Gabe Silverman died over the weekend. If you never met him, it’s your loss, but if you hung around the Downtown Mall much, you probably did. He was a real estate developer, I guess you could say, but he never dressed like one. Sometimes he looked like a super, puttering around in his green pickup truck with a slew of keys, smoking a cigarette out the window. Other times he looked like a cross between Keith Richards and Paul Hogan, dressed in a black T-shirt and jeans, a permanent wry smile etched into the lines around his eyes. I was introduced to him through a friend and only spent time with him on four or five occasions.
Here’s what I know about Gabe: He was a charmer who valued people. He hated whiners but loved to complain. He trusted young people to make decisions, because he remembered being a young person who made decisions. He cajoled, bullied, prophesied, and cut deals to realize his vision for the world, which could be both far-reaching and specific. He always thought everything could be better than it was, and he focused much of that energy on West Main Street, where he spent years hassling UVA, the city, and Coran Capshaw to do more to connect Downtown to Grounds.
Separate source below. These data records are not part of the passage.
{"compound": "Ca4OCl6", "space_group": "P63mc", "method": "r²SCAN shifted to the HSE06 gap", "absorption threshold for vertical transitions at α = 1 μm⁻¹ [eV]": 6.90, "computed onset–gap separation (E_onset − E_gap) [eV]": 0.11, "absorption threshold for vertical transitions at α = 10 μm⁻¹ [eV]": 7.05, "direct contribution to the absorption coefficient at 589 nm [per μm]": 0.00, "ideal PCE at 0.5 μm absorber thickness (direct transitions only) [%]": 0.0}
{"compound": "KTaCl2F4", "space_group": "P42/mcm", "method": "r²SCAN shifted to the HSE06 gap", "absorption threshold for vertical transitions at α = 1 μm⁻¹ [eV]": 5.84, "computed onset–gap separation (E_onset − E_gap) [eV]": 0.09, "absorption threshold for vertical transitions at α = 10 μm⁻¹ [eV]": 5.87, "direct contribution to the absorption coefficient at 589 nm [per μm]": 0.00, "ideal PCE at 0.5 μm absorber thickness (direct transitions only) [%]": 0.0}
{"compound": "ordered MgSe0.5S0.5", "space_group": "P-4m2", "method": "r²SCAN shifted to the HSE06 gap", "absorption threshold for vertical transitions at α = 1 μm⁻¹ [eV]": 3.90, "computed onset–gap separation (E_onset − E_gap) [eV]": 0.07, "absorption threshold for vertical transitions at α = 10 μm⁻¹ [eV]": 5.09, "direct contribution to the absorption coefficient at 589 nm [per μm]": 0.00, "ideal PCE at 0.5 μm absorber thickness (direct transitions only) [%]": 0.1}
{"compound": "C20H16Cl2O4", "space_group": "P-1", "method": "r²SCAN+rVV10 shifted to the HSE06 gap", "absorption threshold for vertical transitions at α = 1 μm⁻¹ [eV]": 3.13, "computed onset–gap separation (E_onset − E_gap) [eV]": 0.00, "absorption threshold for vertical transitions at α = 10 μm⁻¹ [eV]": 3.45, "direct contribution to the absorption coefficient at 589 nm [per μm]": 0.00, "ideal PCE at 0.5 μm absorber thickness (direct transitions only) [%]": 3.2}
{"compound": "Rb2MgTe2", "space_group": "Ibam", "method": "r²SCAN+rVV10 shifted to the HSE06 gap", "absorption threshold for vertical transitions at α = 1 μm⁻¹ [eV]": 3.40, "computed onset–gap separation (E_onset − E_gap) [eV]": 0.29, "absorption threshold for vertical transitions at α = 10 μm⁻¹ [eV]": 4.04, "direct contribution to the absorption coefficient at 589 nm [per μm]": 0.00, "ideal PCE at 0.5 μm absorber thickness (direct transitions only) [%]": 1.6}
{"compound": "K3MnO3", "space_group": "P21/c", "method": "r²SCAN+U shifted to the HSE06 gap", "absorption threshold for vertical transitions at α = 1 μm⁻¹ [eV]": 3.23, "computed onset–gap separation (E_onset − E_gap) [eV]": 0.08, "absorption threshold for vertical transitions at α = 10 μm⁻¹ [eV]": 3.39, "direct contribution to the absorption coefficient at 589 nm [per μm]": 0.00, "ideal PCE at 0.5 μm absorber thickness (direct transitions only) [%]": 2.5}
{"compound": "C18H16N2PtS2", "space_group": "Cc", "method": "r²SCAN+rVV10 shifted to the HSE06 gap", "absorption threshold for vertical transitions at α = 1 μm⁻¹ [eV]": 2.91, "computed onset–gap separation (E_onset − E_gap) [eV]": 0.03, "absorption threshold for vertical transitions at α = 10 μm⁻¹ [eV]": 2.98, "direct contribution to the absorption coefficient at 589 nm [per μm]": 0.00, "ideal PCE at 0.5 μm absorber thickness (direct transitions only) [%]": 5.0}
{"compound": "NiGa2VO6", "space_group": "C2/c", "method": "r²SCAN+U shifted to the HSE06 gap", "absorption threshold for vertical transitions at α = 1 μm⁻¹ [eV]": 3.20, "computed onset–gap separation (E_onset − E_gap) [eV]": 0.05, "absorption threshold for vertical transitions at α = 10 μm⁻¹ [eV]": 3.92, "direct contribution to the absorption coefficient at 589 nm [per μm]": 0.00, "ideal PCE at 0.5 μm absorber thickness (direct transitions only) [%]": 2.4}
{"compound": "Li2VOF4", "space_group": "Cc", "method": "r²SCAN+U shifted to the HSE06 gap", "absorption threshold for vertical transitions at α = 1 μm⁻¹ [eV]": 3.80, "computed onset–gap separation (E_onset − E_gap) [eV]": 0.34, "absorption threshold for vertical transitions at α = 10 μm⁻¹ [eV]": 5.95, "direct contribution to the absorption coefficient at 589 nm [per μm]": 0.00, "ideal PCE at 0.5 μm absorber thickness (direct transitions only) [%]": 0.5}
{"compound": "Ba6OSe3S2", "space_group": "C2/m", "method": "r²SCAN+rVV10 shifted to the HSE06 gap", "absorption threshold for vertical transitions at α = 1 μm⁻¹ [eV]": 3.02, "computed onset–gap separation (E_onset − E_gap) [eV]": 0.25, "absorption threshold for vertical transitions at α = 10 μm⁻¹ [eV]": 3.32, "direct contribution to the absorption coefficient at 589 nm [per μm]": 0.00, "ideal PCE at 0.5 μm absorber thickness (direct transitions only) [%]": 4.2}
{"compound": "YbClF", "space_group": "P4/nmm", "method": "r²SCAN shifted to the HSE06 gap", "absorption threshold for vertical transitions at α = 1 μm⁻¹ [eV]": 3.30, "computed onset–gap separation (E_onset − E_gap) [eV]": 0.07, "absorption threshold for vertical transitions at α = 10 μm⁻¹ [eV]": 4.61, "direct contribution to the absorption coefficient at 589 nm [per μm]": 0.00, "ideal PCE at 0.5 μm absorber thickness (direct transitions only) [%]": 2.2}
{"compound": "SrGa2Ge2O8", "space_group": "P21/c", "method": "r²SCAN shifted to the HSE06 gap", "absorption threshold for vertical transitions at α = 1 μm⁻¹ [eV]": 5.50, "computed onset–gap separation (E_onset − E_gap) [eV]": 0.35, "absorption threshold for vertical transitions at α = 10 μm⁻¹ [eV]": 6.05, "direct contribution to the absorption coefficient at 589 nm [per μm]": 0.00, "ideal PCE at 0.5 μm absorber thickness (direct transitions only) [%]": 0.0}
{"compound": "KCaBr2Cl", "space_group": "Cmcm", "method": "r²SCAN+rVV10 shifted to the HSE06 gap", "absorption threshold for vertical transitions at α = 1 μm⁻¹ [eV]": 6.29, "computed onset–gap separation (E_onset − E_gap) [eV]": 0.33, "absorption threshold for vertical transitions at α = 10 μm⁻¹ [eV]": 6.64, "direct contribution to the absorption coefficient at 589 nm [per μm]": 0.00, "ideal PCE at 0.5 μm absorber thickness (direct transitions only) [%]": 0.0}
{"compound": "NaMn6(P3O10)(P2O7)2", "space_group": "P21/m", "method": "r²SCAN+U shifted to the HSE06 gap", "absorption threshold for vertical transitions at α = 1 μm⁻¹ [eV]": 6.18, "computed onset–gap separation (E_onset − E_gap) [eV]": 1.17, "absorption threshold for vertical transitions at α = 10 μm⁻¹ [eV]": 7.61, "direct contribution to the absorption coefficient at 589 nm [per μm]": 0.00, "ideal PCE at 0.5 μm absorber thickness (direct transitions only) [%]": 0.0}
{"compound": "LiNbO3", "space_group": "R3m", "method": "r²SCAN shifted to the HSE06 gap", "absorption threshold for vertical transitions at α = 1 μm⁻¹ [eV]": 5.24, "computed onset–gap separation (E_onset − E_gap) [eV]": 1.02, "absorption threshold for vertical transitions at α = 10 μm⁻¹ [eV]": 5.29, "direct contribution to the absorption coefficient at 589 nm [per μm]": 0.00, "ideal PCE at 0.5 μm absorber thickness (direct transitions only) [%]": 0.0}
{"compound": "BiCd2PaO6", "space_group": "R3", "method": "r²SCAN shifted to the HSE06 gap", "absorption threshold for vertical transitions at α = 1 μm⁻¹ [eV]": 4.09, "computed onset–gap separation (E_onset − E_gap) [eV]": 0.44, "absorption threshold for vertical transitions at α = 10 μm⁻¹ [eV]": 4.41, "direct contribution to the absorption coefficient at 589 nm [per μm]": 0.00, "ideal PCE at 0.5 μm absorber thickness (direct transitions only) [%]": 0.0}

DFT results

According to DFT-PBEsol, ScInAl2N4 [P2/m] has a shear modulus (Hill average) of 149.0 GPa, a Young's modulus (Hill average) of 365.8 GPa, a Poisson's ratio (Hill average) of 0.227, a longitudinal speed of sound in a polycrystal of 8.713 km/s and a transverse speed of sound in a polycrystal of 5.176 km/s.
According to DFT-HSE06, Al4NP2As [P-4m2, No. 115] has an elastic Debye temperature of 545.1 K.
At the DFT (LDA) level, D022 tantalum trialuminide [I4/mmm, No. 139] shows a volume of 15.2 Å³ per atom. Measurements on it find a volume of 15.75 Å³/atom (293 K, diffraction).
At the r2SCAN+rVV10 level, MoOBr2I2 [C2/m] (+1.5% biaxial strain in the (001) plane) shows a calculated band gap of 0.00 eV.
According to DFT-PBEsol, Zr2AlN [R-3m, No. 166] (on the lattice of Zr2InN) has a density of states within about 0.2 eV of the Fermi level of 0.411 states/eV per atom and a mean Fermi velocity of 4.072 10⁵ m/s.
At the r2SCAN+SOC level, HgZn4SSe4 [R3m, No. 160] (+1% biaxial strain in the (10-10) plane) shows a calculated smallest direct gap of 0.518 eV.
According to DFT-r2SCAN, LaAgOSe [P4/nmm, No. 129] (-2% uniaxial strain along [001]) has a volume of 19.9 Å³ per atom.
According to DFT-r2SCAN, ThOsH6 [R-3m, No. 166] has a hole mass (harmonic mean over directions) of 2.320 m_e.
At the DFT-PBEsol level, MgTaPt2 [P4/mmm, No. 123] shows an elastic Debye temperature of 327.9 K.
At the DFT-PBEsol level, MgBi2S6 [C2/m, No. 12] (remark: doubtful) shows a mean electron effective mass of 0.33 electron masses.
At the DFT-HSE06 level, Ag3GeS4 [I-42m] shows an elastic constant C33 of 71.53 GPa, an elastic constant C44 of 19.49 GPa, a Poisson's ratio (Hill average) of 0.390, a longitudinal speed of sound in a polycrystal of 3.964 km/s, a transverse speed of sound in a polycrystal of 1.681 km/s and an elastic Debye temperature of 200.1 K.
According to DFT-r2SCAN, LaEuPo2 [P4/mmm, No. 123] (+1.5% shear strain between [001] and [100]) has a lowest optical phonon at the zone centre (negative if imaginary) of 38.84 cm⁻¹.
According to DFT-r2SCAN, chromium diboride [R-3m, No. 166] (on the lattice of MoB2) has a lowest optical phonon at the zone centre (negative if imaginary) of 198.0 cm⁻¹.
According to DFT-HSE06, Sr2Ca2Mg2AsP3 [Cm, No. 8] (+2.25% shear strain between [001] and [010]) has a calculated band gap of 1.75 eV.
At the DFT-PBEsol level, NbPdGe [I4mm] shows a density of states within about 0.2 eV of the Fermi level of 0.738 states/eV per atom, a mean Fermi velocity of 3.225 10⁵ m/s, a shear modulus (Hill average) of 45.13 GPa, a Young's modulus (Hill average) of 125.2 GPa, an elastic constant C11 of 235.7 GPa and an elastic constant C12 of 164.0 GPa.
At the DFT-PBEsol level, SrCu3O4 [Cmmm, No. 65] (-0.5% uniaxial strain along [010]) shows a net magnetic moment of 0.04 μB per atom.
According to DFT-PBEsol, YNi3Zn2 [P6/mmm, No. 191] has a formation energy of -0.39 eV per atom.
According to DFT-r2SCAN, OF2 [I41/amd] has a calculated band gap of 3.91 eV.
At the rev-vdW-DF2 level, Li2InAlS2Se2 [P1, No. 1] shows a calculated smallest direct gap of 2.258 eV.
According to DFT-PBEsol, KScO2 [P63/mmc, No. 194] (remark: doubtful: two programs disagree under PBEsol) has a birefringence (extraordinary less ordinary index) of -0.177.
At the DFT-PBEsol level, baddeleyite-type NbNO [P21/c, No. 14] shows a formation energy of -1.87 eV per atom.
According to DFT-r2SCAN, MgFePt2 [P4/mmm, No. 123] (+1% biaxial strain in the (001) plane, other dimensions held) has a lowest optical phonon at the zone centre (negative if imaginary) of 74.12 cm⁻¹.
According to DFT-r2SCAN, SrLi2SiTe4 [I-42m] (+2.4% biaxial strain in the (001) plane) has a calculated smallest direct gap of 1.001 eV.
At the DFT-PBEsol level, RhCu2Ag2 [C2/m, No. 12] shows a longitudinal speed of sound in a polycrystal of 4.479 km/s, a transverse speed of sound in a polycrystal of 1.937 km/s and an elastic Debye temperature of 270.4 K.
At the PET-OMat-S (machine-learned potential) level, NaAlSe2 [R3m, No. 160] shows an elastic constant C44 of 13.49 GPa, a Poisson's ratio (Hill average) of 0.289, a longitudinal speed of sound in a polycrystal of 4.358 km/s, a transverse speed of sound in a polycrystal of 2.374 km/s and an elastic Debye temperature of 282.6 K.
At the r2SCAN+SOC level, HfPdIn [P63/mmc] shows a density of states within about 0.2 eV of the Fermi level of 0.495 states/eV per atom.
At the PET-MAD-S 1.6 (machine-learned potential) level, MgAg2SiTe4 [I-4, No. 82] shows a shear modulus (Hill average) of 14.36 GPa, a Young's modulus (Hill average) of 38.76 GPa, an elastic constant C11 of 56.49 GPa, an elastic constant C12 of 37.29 GPa, an elastic constant C13 of 37.13 GPa and an elastic constant C33 of 51.60 GPa.
According to rMS-RPBEl, YAgSeTe [R-3m, No. 166] has a volume of 27.5 Å³ per atom.
According to DFT-PBEsol, Sn2HfSiO8 [C2/m, No. 12] has a lowest optical phonon at the zone centre (negative if imaginary) of 53.28 cm⁻¹, a mean electronic relative permittivity of 4.475 and a long-wavelength refractive index (mean over directions) of 2.115.
At the evGW@r2SCAN level, In2Al2N3As [C2, No. 5] (on the lattice of In2Al2N3P) shows a calculated smallest direct gap of 0.943 eV.
According to optPBE-vdW, Li3PSe4 [I-42m] has an elastic Debye temperature of 212.3 K.
According to DFT-PBEsol, NbRu3 [Pmm2] has a density of states within about 0.2 eV of the Fermi level of 1.057 states/eV per atom, a mean Fermi velocity of 3.717 10⁵ m/s, a Drude plasma energy (mean over directions) of 6.057 eV, a resistivity times mean free path, ρλ (mean over directions) of 6.319 10⁻¹⁶ Ω m² and an energy relative to the P63/mmc structure of 55.31 meV/atom.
{"compound": "HgZn3S2Se2", "space_group": "R3m", "system": "+2% biaxial strain in the (0001) plane, other dimensions held", "method": "DFT-HSE06", "mean nearest-neighbor separation [Å]": 2.437, "min. S–1NN distance [Å]": 2.360, "first-shell S bond distance (max.) [Å]": 2.457}
{"compound": "Pt5CuAl4", "space_group": "P4/mmm", "system": "on the lattice of Ni5CuAl4", "method": "DFT-HSE06", "calculated E_gap [eV]": 0.00}
{"compound": "CH4P2Te", "space_group": "P21212", "system": "at 0.5 GPa", "method": "HSE06+D3", "calculated Eg^dir [eV]": 1.516}
{"compound": "Ag3O4P", "space_group": "P-43m, no. 215", "method": "DFT-r2SCAN", "calculated E_gap [eV]": 0.17}
{"compound": "rhombohedral S", "space_group": "R-3, no. 148", "method": "HSE06+D3", "calculated Eg^dir [eV]": 3.514}
{"compound": "LiCuS", "space_group": "Pnma", "method": "DFT-PBEsol", "electron effective mass m* [m0]": 0.28}
{"compound": "In3Rh2Ru", "space_group": "I4/mmm, no. 139", "system": "I4/mmm order with 67% unlike pairs", "method": "DFT-r2SCAN", "remark": "doubtful: the average over energy may be far from the value at the Fermi level itself, and can even change the other way", "density of states within about 0.4 eV of the Fermi energy [states/eV per atom]": 0.301}
{"compound": "In2NiPd", "space_group": "Pmm2, no. 25", "method": "r²SCAN+rVV10", "atomic volume [Å3/atom]": 16.1}
{"compound": "ordered Hg0.6Zn0.4S", "space_group": "R3m, no. 160", "system": "-1% biaxial strain in the (11-20) plane", "method": "DFT-PBEsol", "atomic volume [Å3/atom]": 22.7}
{"compound": "Mg2PbTe4Zn", "space_group": "Pm, no. 6", "system": "+1% uniaxial strain along [100]", "method": "DFT-PBEsol", "atomic volume [Å3/atom]": 33.0}
{"compound": "Cu5Ru", "space_group": "P4/mmm, no. 123", "method": "DFT-PBEsol", "atomic volume [Å3/atom]": 11.7}
{"compound": "NbMnGaC", "space_group": "P-6m2", "method": "DFT-PBEsol", "D_calc [g cm⁻³]": 7.667, "mean nearest-neighbor separation [Å]": 2.187, "lattice constant a [Å]": 3.022, "lattice parameter c [Å]": 12.58, "average Nb-site bond length (3 nearest neighbors) [Å]": 2.189}
{"compound": "InGaP2", "space_group": "P3m1", "method": "revPBE0", "atomic volume [Å3/atom]": 23.2}
{"compound": "Ba4NiSbO8", "space_group": "Cmmm", "method": "SevenNet-0 (machine-learned potential)", "arithmetic mean of the Voigt and Reuss shear moduli [GPa]": 26.54, "VRH-averaged elastic modulus E [GPa]": 70.73, "VRH Poisson's ratio": 0.333, "isotropic aggregate VP [km/s]": 4.143, "vt (polycrystal) [km/s]": 2.075, "Debye temperature from elastic constants [K]": 272.2}
{"compound": "ordered Cs0.5Rb0.5Br0.5I0.5", "space_group": "P4/mmm, no. 123", "system": "-2% uniaxial strain along [100]", "method": "PET-OMAD-S (machine-learned potential)", "atomic volume [Å3/atom]": 48.3}
{"compound": "Ag2Se3Si", "space_group": "Cc, no. 9", "method": "TASK", "electron effective mass m* [m0]": 0.26}
{"compound": "GaBPAs", "space_group": "R3m", "system": "+2.4% biaxial strain in the (0001) plane", "method": "PET-MAD-S 1.6 (machine-learned potential)", "remark": "without LO-TO splitting", "highest Γ-point phonon frequency [1/cm]": 693}
{"compound": "Co10NbW", "space_group": "P312, no. 149", "system": "at 3 GPa", "method": "DFT-r2SCAN", "ΔV/V0 [%]": -1.297}
{"compound": "AuO2Pt", "space_group": "P2/m, no. 10", "system": "-3% uniaxial strain along [001], other dimensions held", "method": "DFT-r2SCAN", "density of states within about 0.2 eV of the Fermi energy [states/eV per atom]": 0.321, "energy relative to the unstrained structure [meV/atom]": 8.220, "σ_uniaxial (tensile > 0) [GPa]": -5.946}
{"compound": "TiMn2Fe5", "space_group": "I4/mmm", "system": "at 5 GPa", "method": "DFT-PBEsol", "remark": "doubtful", "ΔV/V0 [%]": -2.508}
{"compound": "Ni4Zr3", "space_group": "I4/mmm, no. 139", "method": "DFT-PBEsol", "remark": "without LO-TO splitting", "highest Γ-point phonon frequency [1/cm]": 215}
{"compound": "Mo3SSe5", "space_group": "Cm", "system": "+1.5% biaxial strain in the (001) plane, other dimensions held", "method": "r²SCAN+D3(BJ)", "mean nearest-neighbor separation [Å]": 2.486, "min. Mo–1NN distance [Å]": 2.396, "first-shell Mo bond distance (max.) [Å]": 2.541}
{"compound": "C4H4Br2", "space_group": "P-1, no. 2", "system": "on the lattice of C4H4I2", "method": "HSE06+D3", "mean nearest-neighbor separation [Å]": 1.242, "first-shell ⟨d⟩ at the Br site [Å]": 1.876}
{"compound": "Ir3NiSi2", "space_group": "Fmmm, no. 69", "method": "DFT-HSE06", "remark": "doubtful: it includes the strain energy of another functional's geometry", "energy relative to the ordered P-4m2 structure [meV/atom]": 12.50}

SrMg4Sc (space group F-43m), +0.8% uniaxial strain along [110] by PET-OMat-S (machine-learned potential) (remark: without LO-TO splitting) => highest Γ-point phonon frequency 305 cm^-1
tetragonal RbLiWO4 (space group I-4, #82), uniaxially strained by -3.6% along [001], zero transverse strain by r²SCAN0 => computed E_gap 7.76 eV
orthorhombic BaCaAg2Sn2 (space group Imm2, #44), (100)-plane biaxial strain: -2.25% by mBEEF => volume per atom 26.8 Å^3/atom
cubic Ba2AlAsO6 (space group Fm-3m, #225) by LDA (VWN) => electron effective mass 0.16 m_e
rhombohedral CaC6 (space group R-3m, #166) by r2SCAN => formation energy per atom -0.16 eV/atom
Hf3Si2 (space group P4/mbm) by HSE06 => volume per atom 18.1 Å^3/atom
monoclinic K2NaSc3Se6 (space group Cm, #8) by r²SCAN+D3(BJ) (remark: doubtful: it includes the strain energy of another functional's geometry) => formation energy per atom -1.87 eV/atom
TiNbMn4 (space group F-43m) by LDA => density of states within about 0.2 eV of the Fermi energy 1.666 states/eV per atom, largest local magnetic moment (spin contribution) 0.000 μB
MgPd2In (space group Fm-3m) by r²SCAN-L => formation energy per atom -0.65 eV/atom
tetragonal AgZn2AlO4 (space group I-42m, #121) by PBE0 => computed E_gap 2.62 eV
tetragonal LuSb2O4Cl (space group P4/mmm, #123) by r2SCAN => unit-cell edge length a 3.745 Å, c 8.754 Å, calculated density 7.006 g/cm^3, nearest-neighbor distance averaged over all atoms 2.313 Å, shortest Sb–neighbor distance in the first coordination shell 2.149 Å, maximum first-shell bond length around antimony 2.149 Å
tetragonal TiAu2 (space group P4/nmm, #129) by r2SCAN => volume per atom 17.1 Å^3/atom [experiment: TiAu2 (I4/mmm): volume = 16.74 Å³/atom (diffraction)]
orthorhombic AgBiSnS4 (space group Imma, #74) by r2SCAN => wavenumber of the lowest-lying optical phonon at the Brillouin zone centre (negative if imaginary) 39.92 cm^-1, average lattice thermal conductivity at room temperature 1.359 W/(m·K), direction-averaged lattice contribution to the thermal conductivity at room temperature with every element isotopically pure 1.361 W/(m·K)
Ti2VAu (space group Ama2) by r2SCAN => unit-cell edge length a 5.008 Å, b-axis length 7.074 Å, c 7.046 Å, calculated density 9.144 g/cm^3, nearest-neighbor distance averaged over all atoms 2.562 Å
trigonal In2Al2SeTe3 (space group P3m1, #156) by optB86b-vdW (remark: doubtful: it includes the strain energy of another functional's geometry) => formation energy per atom -0.36 eV/atom
monoclinic PdPtGe2S4Se2 (space group Cm, #8) by r2SCAN (remark: doubtful: it includes the strain energy of another functional's geometry) => alloy formation enthalpy from the C2/m parent compounds PtGeS2Se and PdGeS2Se -0.694 meV/atom
tetragonal NaAlO2 (sodium aluminum dioxide) (space group I-42d, #122), with the lattice vectors of NaGaO2 by HSE06 => computed E_gap 5.41 eV
orthorhombic Cu3TaS2Te2 (space group Cmm2, #35), under 6 GPa by r2SCAN => volume per atom 20.9 Å^3/atom
rhombohedral Na2GeTeO6 (space group R-3, #148) by CAM-B3LYP+SOC => volume per atom 10.3 Å^3/atom [experiment: Na2GeTeO6 (P-31c): volume = 11.96 Å³/atom (diffraction)]
α-diarsenic triselenide, uniaxially strained by -3% along [001], zero transverse strain by r²SCAN+D3(BJ) => wavenumber of the lowest-lying optical phonon at the Brillouin zone centre (negative if imaginary) 18.46 cm^-1
trigonal Sc2HfIr2 (space group P-3m1, #164), uniaxially strained by +2.25% along [11-20], zero transverse strain by r2SCAN (remark: without LO-TO splitting) => highest Γ-point phonon frequency 251 cm^-1
VCoGe (space group P63/mmc) by HSE06 (remark: doubtful: the average over energy may be far from the value at the Fermi level itself, and can even change the other way) => density of states within about 0.2 eV of the Fermi energy 0.721 states/eV per atom
rhombohedral Mg5SSeTe3 (space group R3m, #160), under uniaxial strain of -1.6% in the [0001] direction by LDA => volume per atom 29.1 Å^3/atom
orthorhombic La2Ni2Sn (space group Immm, #71) by PET-OMat-S (machine-learned potential) => volume per atom 22.5 Å^3/atom
tetragonal Ga2GeSe (space group I-42d, #122), under 4 GPa by PBEsol => wavenumber of the lowest-lying optical phonon at the Brillouin zone centre (negative if imaginary) 53.90 cm^-1
MgZn2O3 (space group P3m1), +4.5% biaxial strain in the (0001) plane, other dimensions held by r2SCAN => computed smallest direct gap 1.596 eV [experiment: MgZn2O3 (alloy, P63mc): band gap = 3.99 eV (film, optical transmission)]
cubic In4BiP3 (space group P-43m, #215) by r2SCAN => calculated density 5.528 g/cm^3, nearest-neighbor distance averaged over all atoms 2.626 Å, unit-cell edge length a 6.115 Å, mean nearest-neighbour (NN) distance of phosphorus for a coordination number of 4 2.600 Å, mean nearest-neighbour (NN) distance of bismuth for a coordination number of 4 2.802 Å
orthorhombic MnPtNi4 (space group Cmmm, #65), uniaxially strained by +1.5% along [100], zero transverse strain by r2SCAN => wavenumber of the lowest-lying optical phonon at the Brillouin zone centre (negative if imaginary) 133.4 cm^-1
RuCu3 (space group P-6m2) by r²SCAN+SOC (remark: doubtful) => Fermi-surface average of vF 4.545 10⁵ m/s
tetragonal Mg4ZnO5 (space group I4/mmm, #139), under biaxial strain of +2.4% in the (001) plane, other dimensions fixed by rigid-ion Morse (force field) => E(ε) − E(0) 12.41 meV/atom, average of the two in-plane principal stresses (tension taken as positive) 8.136 GPa
trigonal Pt3TeS3Se2 (space group P3m1, #156) by HSE06+D3(BJ) => density of states within about 0.2 eV of the Fermi energy 0.136 states/eV per atom
tetragonal LuLi2GaS4 (space group I-4, #82) by r2SCAN => computed E_gap 3.48 eV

Gabe saw a Charlottesville that needed to be more diverse, more demanding, more energetic, more fun, and more like the California he grew up in, where everything was both a real estate hustle and an opportunity to create a new scene. He was, at heart and by training, an architect. This week’s cover story on a dance contest that aims to promote hip-hop culture on the Downtown Mall is, I think, a fitting one to pair with our version of Gabe’s obituary.
Ty Cooper, an African-American agent and promoter, grew up in Harlem and came to Charlottesville after college at Norfolk State. In the span of a few years Ty became a board member at The Paramount Theater, which was a segregated institution in a segregated Downtown in the not-so-distant past. Ty is a hustler, an agitator, and a relentless worker who has a way of connecting his personal interests, his vision for the community, and his connections with people to make things happen. Don’t just stand there, do something.